Here is an example; I integrate a constant function first over a circular domain (using a constraint inside the function) and then on a rectangular domain (default domain of nquad function).
from scipy import integrate
import time
def circular(x,y,a):
if x**2 + y**2 < a**2/4:
return 1
else:
return 0
def rectangular(x,y,a):
return 1
a = 4
start = time.time()
result = integrate.nquad(circular, [[-a/2, a/2],[-a/2, a/2]], args=(a,))
now = time.time()
print(now-start)
start = time.time()
result = integrate.nquad(rectangular, [[-a/2, a/2],[-a/2, a/2]], args=(a,))
now = time.time()
print(now-start)
The rectangular domain takes only 0.00029 seconds, while the circular domain requires 2.07061 seconds to complete.
Also the circular integration gives the following warning:
IntegrationWarning: The maximum number of subdivisions (50) has been achieved.

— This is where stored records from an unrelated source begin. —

Relaxed point defects in Ag2HgSiSe4 (I-42m)

Each is one defect in a periodic cell, named by the atoms that it adds and removes. Nearby atoms may have rearranged, and its site needn't be the most stable one. Unless it was free, the lattice is the bulk crystal's, which may come from another functional.

One interstitial H atom (Ag12HHg6Se24Si6, charge +1), loosely relaxed in r2SCAN+rVV10:
49
Lattice="2.9114 -8.7343 -5.9948 2.9114 8.7343 -5.9948 8.7343 -2.9114 5.9948" pbc="T T T"
Ag 5.831 -2.807 -8.88
H 6.092 2.094 -7.79
Se 7.037 -4.664 -7.511
Se 10.17 -1.257 -7.396
Se 4.412 -1.313 -7.335
Se 7.161 1.166 -7.263
Se 4.526 4.338 -7.258
Hg 8.639 -3.12 -6.09
Si 5.776 -5.859 -6.008
Si 11.554 -0.047 -6.038
Si 5.794 5.769 -5.994
Si 5.693 -0.119 -5.891
Hg 8.789 2.987 -5.777
Se 12.923 -1.295 -4.688
Se 7.158 -7.043 -4.631
Se 10.46 -4.459 -4.643
Se 4.692 -4.388 -4.631
Se 7.164 -1.289 -4.638
Se 4.506 7.064 -4.618
Se 4.549 1.302 -4.548
Se 10.396 1.26 -4.548
Se 7.159 4.654 -4.53
Ag 2.573 -5.229 -3.489
Ag 5.81 -8.666 -3.19
Ag 8.816 -5.689 -3.075
Ag 11.716 -2.809 -2.978
Ag 2.833 0.144 -2.959
Ag 8.678 0.088 -2.97
Ag 5.971 2.919 -3.037
Ag 5.943 -2.767 -2.882
Se 9.895 -7.516 -1.489
Se 4.061 -1.665 -1.462
Se 9.976 4.04 -1.531
Se 7.43 -4.261 -1.391
Se 9.898 -1.701 -1.446
Se 1.483 1.634 -1.337
Se 7.359 1.563 -1.314
Hg 11.543 5.639 -0.121
Hg 11.476 -5.985 -0.014
Si 8.684 -2.975 0.027
Hg 5.706 -0.164 0.012
Si 8.711 2.857 -0.014
Hg 11.42 -0.188 0.074
Se 10.04 -4.179 1.415
Se 7.454 -1.644 1.42
Se 10.078 1.699 1.408
Ag 8.777 0.067 2.922
Ag 8.96 -5.938 3.017
Ag 5.863 -2.773 3.166

One interstitial H atom (Ag12HHg6Se24Si6, charge -1), loosely relaxed in r2SCAN+rVV10:
49
Lattice="2.9114 -8.7343 -5.9948 2.9114 8.7343 -5.9948 8.7343 -2.9114 5.9948" pbc="T T T"
Ag 5.931 -2.761 -9.068
Se 7.02 -4.616 -7.499
Se 4.445 -1.356 -7.433
Se 10.265 -1.319 -7.352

If increasing the limit yields no improvement it is advised to analyze
the integrand in order to determine the difficulties. If the position of a
local difficulty can be determined (singularity, discontinuity) one will
probably gain from splitting up the interval and calling the integrator
on the subranges. Perhaps a special-purpose integrator should be used.
**opt)

One way to make the calculation faster is to use numba, a just-in-time compiler for Python.
The #jit decorator
Numba provides a #jit decorator to compile some Python code and output optimized machine code that can be run in parallel on several CPU. Jitting the integrand function only takes little effort and will achieve some time saving as the code is optimized to run faster. One doesn't even have to worry with types, Numba does all this under the hood.

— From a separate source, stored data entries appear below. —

Ga 7.961 -2.758 0.003
Ga 0.002 0 0.001
Ga 3.184 0 0.001
Ga 6.367 0 0.001
Ga 1.593 2.756 0.001
Ga 4.775 2.756 0.001
Ga 7.959 2.756 0.003
Ga 0.002 5.513 0.003
Ga 3.184 5.512 0.001
Ga 6.367 5.513 0.003
Ga 1.592 8.272 0.003
N 0.001 -0.001 1.949
N 3.184 0 1.949
N 6.368 -0.001 1.949
N 1.593 2.756 1.949
N 4.776 2.756 1.949
N 3.184 5.513 1.949
N 4.776 -2.757 1.95
N 7.96 -2.758 1.95
N 7.959 2.756 1.95
N 0.001 5.513 1.95
N 6.367 5.513 1.95
N 1.592 8.271 1.95
Ga 6.368 -3.677 2.587
Ga 1.593 -0.919 2.587
Ga 4.776 -0.919 2.587
Ga 7.96 -0.92 2.587
Ga 0.001 1.837 2.587
Ga 3.184 1.837 2.587
Ga 6.368 1.837 2.587
Ga 1.593 4.594 2.587
Ga 4.776 4.594 2.587
Ga 7.96 4.594 2.587
Ga 0.001 7.352 2.587
Ga 3.184 7.352 2.587
N 6.368 -3.677 4.534
N 1.592 -0.92 4.535
N 4.777 -0.92 4.535
N 7.96 -0.92 4.535
N 0.001 1.837 4.535
N 3.184 1.837 4.535
N 6.368 1.837 4.535
N 1.593 4.595 4.535
N 4.776 4.595 4.535
N 7.96 4.594 4.535
N 0.001 7.352 4.534
N 3.184 7.352 4.535
Ga 4.777 -2.758 5.172
Ga 7.959 -2.758 5.172
Ga 0 -0.001 5.173
Ga 3.184 -0.001 5.172
Ga 6.369 -0.001 5.173
Ga 1.592 2.757 5.172
Ga 4.776 2.757 5.172
Ga 7.961 2.756 5.172
Ga 0.001 5.514 5.172
Ga 3.184 5.514 5.173
Ga 6.368 5.514 5.172
Ga 1.592 8.271 5.172
N 4.778 -2.758 7.12
N 7.959 -2.759 7.12
N 3.184 -0.002 7.12
N 6.37 -0.002 7.121
N 1.592 2.757 7.12
N 4.777 2.757 7.12
N 7.961 2.755 7.12
N 0.001 5.516 7.12
N 3.184 5.516 7.121
N 6.367 5.516 7.12
N 9.549 5.512 7.121
N 1.591 8.271 7.12
Ga 6.368 -3.677 7.764
Ga 9.55 -3.677 7.757
Ga 4.778 -0.921 7.757
Ga 7.964 -0.922 7.757
Ga 3.184 1.838 7.755
Ga 6.37 1.837 7.757
Ga 1.592 4.597 7.757
Ga 4.777 4.597 7.757
Ga 7.956 4.592 7.757
Ga 0.001 7.352 7.764
Ga 3.184 7.357 7.757
Ga 1.591 10.108 7.757
N 6.368 -3.677 9.715
N 9.549 -3.68 9.704
N 4.78 -0.92 9.704
N 7.971 -0.926 9.704
N 3.184 1.838 9.703
N 6.37 1.834 9.704
N 1.594 4.598 9.704
N 4.775 4.598 9.704
N 7.949 4.588 9.704
N 0.001 7.352 9.715
N 3.184 7.365 9.704
N 1.589 10.109 9.704
Ga 3.184 -0.004 10.333
Ga 6.38 -0.008 10.329
Ga 1.59 2.758 10.333
Ga 4.779 2.758 10.333
Ga 3.184 5.528 10.329
Ga 9.54 5.507 10.329
Ga 4.777 -2.754 10.352
Ga 7.963 -2.76 10.352
Ga 7.957 2.754 10.352
Ga 0.005 5.513 10.352
Ga 6.364 5.513 10.352
Ga 1.592 8.275 10.352
N 4.778 -2.75 12.306
N 7.965 -2.763 12.306
N 3.184 -0.003 12.283
N 6.395 -0.016 12.272
N 1.591 2.758 12.283
N 4.778 2.758 12.283
N 7.954 2.751 12.306
N 0.008 5.512 12.306
N 3.184 5.544 12.272
N 6.361 5.512 12.306
N 9.525 5.498 12.272
N 1.591 8.278 12.306
Ga 3.184 -1.834 12.949
Ga 6.376 -1.841 12.947
Ga 1.562 0.901 12.879
Ga 4.807 0.901 12.879
Ga 7.965 0.913 12.947
Ga 0.005 3.673 12.949
Ga 3.184 3.711 12.879
Ga 6.364 3.673 12.949
Ga 9.544 3.674 12.947
Ga 1.595 6.44 12.947
Ga 4.774 6.44 12.947
Ga 7.954 6.427 12.947
N 1.544 0.891 14.815
N 4.824 0.891 14.815
N 3.184 3.731 14.815
N 3.184 -1.835 14.908
N 6.374 -1.84 14.9
N 7.964 0.913 14.9
N 0.004 3.674 14.908
N 6.365 3.674 14.908
N 9.545 3.675 14.9
N 1.595 6.439 14.9
N 4.774 6.439 14.9
N 7.956 6.428 14.9
Ga 3.184 1.837 15.225
Ga 6.368 -3.677 15.54
Ga 9.548 -3.678 15.546
Ga 4.779 -0.922 15.546
Ga 6.372 1.836 15.546
Ga 1.592 4.599 15.546
Ga 4.777 4.599 15.546
Ga 0.001 7.352 15.54
Ga 1.589 10.106 15.546
Ga 7.961 -0.92 15.554
Ga 7.959 4.594 15.554
Ga 3.184 7.353 15.554
N 6.368 -3.677 17.493
N 9.461 -3.673 17.509
N 4.818 -1 17.509
N 7.945 -0.911 17.513
As 3.184 1.838 17.479
N 6.458 1.841 17.509
N 7.974 4.603 17.513
N 1.544 4.671 17.509
N 4.824 4.671 17.509
N 3.184 7.335 17.513
N 0.001 7.352 17.493
N 1.55 10.029 17.509
Ga 7.905 -2.741 18.16
Ga 3.184 -0.278 18.249
Ga 0.012 0.006 18.166
Ga 6.356 0.006 18.166
Ga 9.51 0.039 18.16
Ga 8.015 2.773 18.16
Ga 1.352 2.895 18.249
Ga 5.017 2.895 18.249
Ga 3.184 5.5 18.166
Ga 6.41 5.553 18.16
Ga 1.579 8.215 18.16
Ga 4.789 8.215 18.16
N 7.948 -2.753 20.117
N 0.005 0.002 20.122
N 6.363 0.002 20.122
N 9.542 0.007 20.117
N 7.971 2.761 20.117
N 3.184 5.508 20.122
N 6.378 5.521 20.117
N 1.59 8.258 20.117
N 4.778 8.258 20.117
N 3.184 -0.057 20.18
N 1.543 2.785 20.18
N 4.825 2.785 20.18
Ga 3.184 1.837 20.711
Ga 6.368 -3.677 20.77
Ga 9.526 -3.682 20.788
Ga 4.793 -0.939 20.788
Ga 7.957 -0.918 20.761
Ga 6.393 1.832 20.788
Ga 1.584 4.619 20.788
Ga 4.784 4.619 20.788
Ga 7.963 4.596 20.761
Ga 3.184 7.349 20.761
Ga 0.001 7.352 20.77
Ga 1.575 10.09 20.788
N 6.368 -3.677 22.718
N 9.542 -3.682 22.73
N 4.785 -0.925 22.73
N 7.961 -0.921 22.713
N 3.184 1.837 22.683
N 6.378 1.832 22.73
N 1.592 4.605 22.73
N 4.777 4.605 22.73
N 7.958 4.594 22.713
N 0.001 7.352 22.718
N 3.184 7.354 22.713
N 1.583 10.103 22.73
Ga 3.184 0.003 23.341
Ga 1.595 2.755 23.341
Ga 4.773 2.755 23.341
Ga 7.956 -2.755 23.362
Ga 6.373 -0.004 23.365
Ga 9.548 0.001 23.362
Ga 7.963 2.759 23.362
Ga 3.184 5.52 23.365
Ga 6.372 5.515 23.362
Ga 9.546 5.51 23.365
Ga 1.593 8.266 23.362
Ga 4.776 8.266 23.362
N 7.958 -2.756 25.308
N 3.184 0.001 25.295
N 6.369 -0.002 25.31
N 9.549 0 25.308
N 1.594 2.756 25.295
N 4.775 2.756 25.295
N 7.961 2.758 25.308
N 3.184 5.515 25.31
N 6.37 5.514 25.308
N 1.593 8.268 25.308
N 4.775 8.268 25.308
N -0.001 11.027 25.31
Ga 6.368 -3.677 25.947
Ga 1.595 -0.919 25.94
Ga 4.774 -0.919 25.94
Ga 7.96 -0.92 25.948
Ga 0.002 1.839 25.94
Ga 3.184 1.837 25.936
Ga 6.366 1.839 25.94
Ga 1.592 4.592 25.94
Ga 4.777 4.592 25.94
Ga 7.96 4.595 25.948
Ga 0.001 7.352 25.947
Ga 3.184 7.351 25.948
N 6.368 -3.677 27.893
N 1.593 -0.92 27.889
N 4.775 -0.92 27.889
N 7.96 -0.92 27.894
N 0.001 1.838 27.889
N 3.184 1.837 27.886
N 6.367 1.838 27.889
N 1.592 4.594 27.889
N 4.776 4.594 27.889
N 7.96 4.594 27.894
N 0.001 7.352 27.893
N 3.184 7.352 27.894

from scipy import integrate
from numba import jit
#jit
def circular_jit(x, y, a):
if x**2 + y**2 < a**2 / 4:
return 1
else:
return 0
a = 4
result = integrate.nquad(circular_jit, [[-a/2, a/2],[-a/2, a/2]], args=(a,))
This runs indeed faster and when timing it on my machine, I get:
Original circular function: 1.599048376083374
Jitted circular function: 0.8280022144317627
That is a ~50% reduction of computation time.
Scipy's LowLevelCallable
Function calls in Python are quite time consuming due to the nature of the language. The overhead can sometimes make Python code slow in comparison to compiled languages like C.

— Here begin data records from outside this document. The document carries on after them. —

Relaxed surfaces of ZrZnGa22As24 (I-4m2)

Miller indices refer to the conventional cell with roughly a = 8.0 Å, c = 34.2 Å. A slab's termination, or an adsorbate's site, needn't be the most stable one. Unless it was free, the lattice is the bulk crystal's, which may come from another functional.

A (116) slab (48 As, 44 Ga, 2 Zn and 2 Zr atoms), relaxed in RPBE with the first 48 atoms held:
96
Lattice="11.6433 0 0 0 24.7071 0 0 0 21.3259" pbc="T T F"
As 10.128 0.005 9.519
Ga 2.911 2.001 9.541
As 4.391 -0.001 9.633
As 10.213 4.147 9.594
Ga 2.869 6.249 9.606
As 4.373 8.266 9.639
As 10.196 8.264 9.638
Ga 2.911 10.317 9.621
Ga 8.732 10.315 9.619
As 4.364 12.375 9.623
As 10.186 12.371 9.62
Ga 2.911 14.429 9.611
Ga 8.732 14.425 9.616
As 4.364 16.483 9.607
As 10.186 16.479 9.604
Ga 2.911 18.539 9.608
Ga 8.732 18.537 9.606
As 4.374 20.59 9.589
As 10.195 20.588 9.588
Ga 8.691 22.605 9.621
Ga 2.952 22.67 9.556
Ga 8.732 2.146 9.686
As 4.306 4.142 9.708
Ga 8.774 6.184 9.671
Ga 5.867 20.609 11.618
Zr 0 0.016 11.672
Zn 5.822 0.016 11.672
As 7.252 2.055 11.687
As 1.515 2.169 11.682
Ga 5.867 4.129 11.727
Ga 11.598 4.188 11.668
As 1.448 6.218 11.686
As 7.27 6.218 11.688
Ga 0 8.272 11.693
Ga 5.822 8.269 11.69
As 1.457 10.32 11.679
As 7.279 10.317 11.676
Ga 5.825 12.369 11.672
Ga 11.64 12.369 11.672
As 1.457 14.419 11.666
As 7.279 14.422 11.669
Ga 0 16.467 11.652
Ga 5.822 16.47 11.655
As 1.448 18.521 11.659
As 7.27 18.52 11.656
Ga 11.598 20.551 11.677
As 1.515 22.569 11.663
As 7.252 22.684 11.657
As 1.708 2.088 7.346
As 1.681 22.627 7.348
Zr 5.616 4.15 7.441
As 1.721 6.21 7.386
As 1.683 10.33 7.397
As 7.514 10.326 7.372
As 1.679 14.425 7.384
As 7.499 14.422 7.384
As 1.687 18.522 7.375
As 7.505 18.529 7.371
As 7.51 22.641 7.356
As 7.23 2.16 7.596
As 7.266 6.124 7.583
Ga 0.511 0.028 7.963
Zn 0.481 4.146 8.002
Ga 0.495 8.243 8.032
Ga 6.233 8.331 8.041
Ga 0.459 12.374 8.049
Ga 6.268 12.374 8.043
Ga 0.457 16.476 8.035
Ga 6.273 16.479 8.031
Ga 0.476 20.582 8.021
Ga 6.27 20.585 8.004
Ga 6.203 24.633 8.025
Ga 9.17 2.172 13.207
Ga 3.369 14.427 13.243
Ga 9.191 14.426 13.243
Ga 3.378 18.549 13.222
Ga 9.176 18.522 13.235
Ga 9.163 22.575 13.178
Ga 3.434 2.061 13.291
Ga 3.367 6.191 13.258
Ga 9.184 6.211 13.272
Ga 3.365 10.314 13.26
Ga 9.191 10.321 13.254
Ga 3.442 22.671 13.271
As 10.264 0.009 13.907
As 4.606 4.156 13.939
As 10.435 4.168 13.943
As 4.581 8.259 13.91
As 10.409 8.272 13.923
As 4.589 12.373 13.9
As 10.415 12.377 13.904
As 4.588 16.486 13.881
As 10.417 16.479 13.887
As 4.639 20.578 13.861
As 10.412 20.568 13.918
As 4.583 0.009 13.956

A (116) slab (48 As, 44 Ga, 2 Zn and 2 Zr atoms), relaxed in RPBE with the first 48 atoms held:
96
Lattice="11.6433 0 0 0 24.7071 0 0 0 21.3259" pbc="T T F"
As 1.708 2.088 6.096
As 1.721 6.21 6.136
As 1.683 10.33 6.147
As 7.514 10.326 6.122
As 1.679 14.425 6.134
As 7.499 14.422 6.134
As 1.687 18.522 6.125
As 7.505 18.529 6.121
As 1.681 22.627 6.098
As 7.51 22.641 6.106
Zr 5.616 4.15 6.191
As 7.23 2.16 6.346
As 7.266 6.124 6.333
Ga 0.511 0.028 6.713
Zn 0.481 4.146 6.752
Ga 0.495 8.243 6.782
Ga 6.233 8.331 6.791
Ga 0.459 12.374 6.799
Ga 6.268 12.374 6.793
Ga 0.457 16.476 6.785
Ga 6.273 16.479 6.781
Ga 0.476 20.582 6.771
Ga 6.27 20.585 6.754
Ga 6.203 24.633 6.775
As 10.128 0.005 8.269
Ga 2.911 2.001 8.291
As 10.213 4.147 8.344
As 4.374 20.59 8.339
As 10.195 20.588 8.338
Ga 2.952 22.67 8.306
As 4.391 -0.001 8.383
Ga 8.732 2.146 8.436
Ga 2.869 6.249 8.356
Ga 8.774 6.184 8.421
As 4.373 8.266 8.389
As 10.196 8.264 8.388
Ga 2.911 10.317 8.371
Ga 8.732 10.315 8.369
As 4.364 12.375 8.373
As 10.186 12.371 8.37
Ga 2.911 14.429 8.361
Ga 8.732 14.425 8.366
As 4.364 16.483 8.357
As 10.186 16.479 8.354
Ga 2.911 18.539 8.358
Ga 8.732 18.537 8.356
Ga 8.691 22.605 8.371
As 4.306 4.142 8.458
As 7.201 2.042 10.433
As 1.486 2.164 10.446
As 1.426 6.222 10.45
As 7.256 6.226 10.443
As 1.43 10.317 10.432
As 7.265 10.326 10.431
As 1.438 14.422 10.421
As 7.261 14.425 10.423
As 1.446 18.518 10.422
As 7.264 18.523 10.408
As 1.504 22.565 10.42
As 7.213 22.672 10.4
Zr 11.611 0.011 10.516
Ga 5.839 4.14 10.545
Ga 11.543 4.192 10.501
Ga 5.787 8.278 10.526
Ga 11.589 8.267 10.543
Ga 5.784 12.374 10.509
Ga 11.597 12.371 10.511
Ga 5.785 16.475 10.493
Ga 11.598 16.471 10.496
Ga 11.588 20.546 10.49
Ga 5.814 20.591 10.475
Zn 5.718 -0.001 10.58
Ga 9.102 22.57 11.945
Ga 9.094 2.169 11.977
Ga 3.325 6.194 12.036
Ga 3.315 10.315 12.032
Ga 9.144 10.325 12.039
Ga 3.324 14.427 12.02
Ga 9.145 14.427 12.023
Ga 3.341 18.544 12.017
Ga 9.143 18.527 12.013
Ga 3.38 2.064 12.077
Ga 9.135 6.209 12.058
Ga 3.387 22.668 12.069
As 10.183 0.008 12.709
As 4.56 4.157 12.735
As 10.367 4.157 12.749
As 4.53 8.264 12.718
As 10.347 8.272 12.747
As 4.536 12.372 12.709
As 10.363 12.38 12.719
As 4.545 16.48 12.697
As 10.365 16.48 12.704
As 4.584 20.577 12.693
As 10.372 20.576 12.707
As 4.497 0.009 12.816

A (116) slab (48 As, 44 Ga, 2 Zn and 2 Zr atoms), relaxed in RPBE with the first 48 atoms held:
96
Lattice="11.6433 0 0 0 24.7071 0 0 0 21.3259" pbc="T T F"
As 4.583 0.009 6.12
As 4.606 4.156 6.137
As 10.435 4.168 6.133
As 10.264 0.009 6.169
As 4.581 8.259 6.166
As 10.409 8.272 6.153
As 4.589 12.373 6.176
As 10.415 12.377 6.172
As 4.588 16.486 6.194
As 10.417 16.479 6.189
As 4.639 20.578 6.215
As 10.412 20.568 6.158
Ga 3.434 2.061 6.785
Ga 3.367 6.191 6.818
Ga 9.184 6.211 6.804
Ga 3.365 10.314 6.816
Ga 9.191 10.321 6.822
Ga 3.369 14.427 6.833
Ga 9.191 14.426 6.833
Ga 9.176 18.522 6.841
Ga 3.442 22.671 6.805
Ga 9.17 2.172 6.869
Ga 3.378 18.549 6.854
Ga 9.163 22.575 6.897
Ga 5.867 4.129 8.349
Zr 0 0.016 8.404
Zn 5.822 0.016 8.404
As 7.252 2.055 8.388
As 1.515 2.169 8.394
Ga 11.598 4.188 8.408
As 1.448 6.218 8.39
As 7.27 6.218 8.387
Ga 0 8.272 8.383
Ga 5.822 8.269 8.386
As 1.457 10.32 8.397
As 7.279 10.317 8.4
Ga 5.825 12.369 8.404
Ga 11.64 12.369 8.404
As 1.457 14.419 8.41
As 7.279 14.422 8.407
Ga 0 16.467 8.424
Ga 5.822 16.47 8.421
As 1.448 18.521 8.417
As 7.27 18.52 8.42
Ga 11.598 20.551 8.399
As 1.515 22.569 8.413
As 7.252 22.684 8.419
Ga 5.867 20.609 8.458
As 4.291 0.001 10.4
As 4.359 4.139 10.396
As 4.313 8.262 10.407
Ga 8.677 2.213 10.48
As 10.244 4.155 10.549
Ga 8.741 6.143 10.478
Ga 2.829 6.191 10.549
As 10.208 8.229 10.493
Ga 2.863 10.329 10.533
Ga 8.717 10.28 10.536
As 4.353 12.373 10.461
As 10.17 12.36 10.467
Ga 8.693 14.416 10.545
As 4.346 16.484 10.478
As 10.17 16.475 10.48
Ga 8.693 18.533 10.548
As 4.343 20.593 10.493
As 10.162 20.6 10.482
Ga 8.67 22.659 10.533
As 10.132 0.07 10.6
Ga 2.857 2.062 10.641
Ga 2.872 14.427 10.55
Ga 2.861 18.538 10.56
Ga 2.874 22.655 10.631
Ga 6.158 8.332 12.019
Ga 6.103 24.636 12.014
Ga 0.492 8.24 12.098
Ga 0.42 12.376 12.055
Ga 6.237 12.37 12.059
Ga 0.417 16.475 12.07
Ga 6.234 16.482 12.072
Ga 0.409 20.579 12.077
Ga 6.229 20.596 12.084
Ga 0.476 0.041 12.167
Zn 0.477 4.154 12.175
As 7.16 2.146 12.532
As 7.218 6.138 12.535
Zr 5.578 4.159 12.698
As 1.652 10.341 12.747
As 7.453 10.306 12.745
As 1.684 2.091 12.833
As 1.722 6.212 12.777
As 1.634 14.425 12.755
As 7.455 14.423 12.752
As 1.627 18.528 12.766
As 7.456 18.537 12.757
As 1.608 22.619 12.813
As 7.433 22.673 12.75

A (116) slab with H added as an adsorbate (48 As, 44 Ga, 1 H, 2 Zn and 2 Zr atoms), relaxed in RPBE with the first 48 atoms held:
97
Lattice="11.6433 0 0 0 24.7071 0 0 0 21.3259" pbc="T T F"
As 4.583 0.009 6.12
As 4.606 4.156 6.137
As 10.435 4.168 6.133
As 10.264 0.009 6.169
As 4.581 8.259 6.166
As 10.409 8.272 6.153
As 4.589 12.373 6.176
As 10.415 12.377 6.172
As 4.588 16.486 6.194
As 10.417 16.479 6.189
As 4.639 20.578 6.215
As 10.412 20.568 6.158
Ga 3.434 2.061 6.785
Ga 3.367 6.191 6.818
Ga 9.184 6.211 6.804
Ga 3.365 10.314 6.816
Ga 9.191 10.321 6.822
Ga 3.369 14.427 6.833
Ga 9.191 14.426 6.833
Ga 9.176 18.522 6.841
Ga 3.442 22.671 6.805
Ga 9.17 2.172 6.869
Ga 3.378 18.549 6.854
Ga 9.163 22.575 6.897
Ga 5.867 4.129 8.349
Zr 0 0.016 8.404
Zn 5.822 0.016 8.404
As 7.252 2.055 8.388
As 1.515 2.169 8.394
Ga 11.598 4.188 8.408
As 1.448 6.218 8.39
As 7.27 6.218 8.387
Ga 0 8.272 8.383
Ga 5.822 8.269 8.386
As 1.457 10.32 8.397
As 7.279 10.317 8.4
Ga 5.825 12.369 8.404
Ga 11.64 12.369 8.404
As 1.457 14.419 8.41
As 7.279 14.422 8.407
Ga 0 16.467 8.424
Ga 5.822 16.47 8.421
As 1.448 18.521 8.417
As 7.27 18.52 8.42
Ga 11.598 20.551 8.399
As 1.515 22.569 8.413
As 7.252 22.684 8.419
Ga 5.867 20.609 8.458
As 4.335 0.012 10.434
As 4.364 4.136 10.418
As 4.352 8.246 10.442
Ga 8.643 2.182 10.514
As 10.231 4.151 10.521
Ga 8.699 6.156 10.51
As 10.191 8.235 10.451
Ga 2.864 10.301 10.541
Ga 8.704 10.29 10.534
As 4.353 12.365 10.46
As 10.175 12.364 10.463
Ga 8.687 14.418 10.548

In order to mitigate this, Scipy provides a LowLevelCallable class which can be used to provide access to a low-level compiled callback function. Through this mechanism, Python's function call overhead is bypassed and further time saving can be made.
Note that in the case of nquad, the signature of the cfunc passed to LowerLevelCallable must be one of:
double func(int n, double *xx)
double func(int n, double *xx, void *user_data)
where the int is the number of arguments and the values for the arguments are in the second argument. user_data is used for callbacks that need context to operate.
We can therefore slightly change the circular function signature in Python to make it compatible.
from scipy import integrate, LowLevelCallable
from numba import cfunc
from numba.types import intc, CPointer, float64
#cfunc(float64(intc, CPointer(float64)))
def circular_cfunc(n, args):
x, y, a = (args[0], args[1], args[2]) # Cannot do `(args[i] for i in range(n))` as `yield` is not supported
if x**2 + y**2 < a**2/4:
return 1
else:
return 0
circular_LLC = LowLevelCallable(circular_cfunc.ctypes)
a = 4
result = integrate.nquad(circular_LLC, [[-a/2, a/2],[-a/2, a/2]], args=(a,))
With this method I get
LowLevelCallable circular function: 0.07962369918823242
This is a 95% reduction compared to the original and 90% when compared to the jitted version of the function.
A bespoke decorator
In order to make the code more tidy and to keep the integrand function's signature flexible, a bespoke decorator function can be created. It will jit the integrand function and wrap it into a LowLevelCallable object that can then be used with nquad.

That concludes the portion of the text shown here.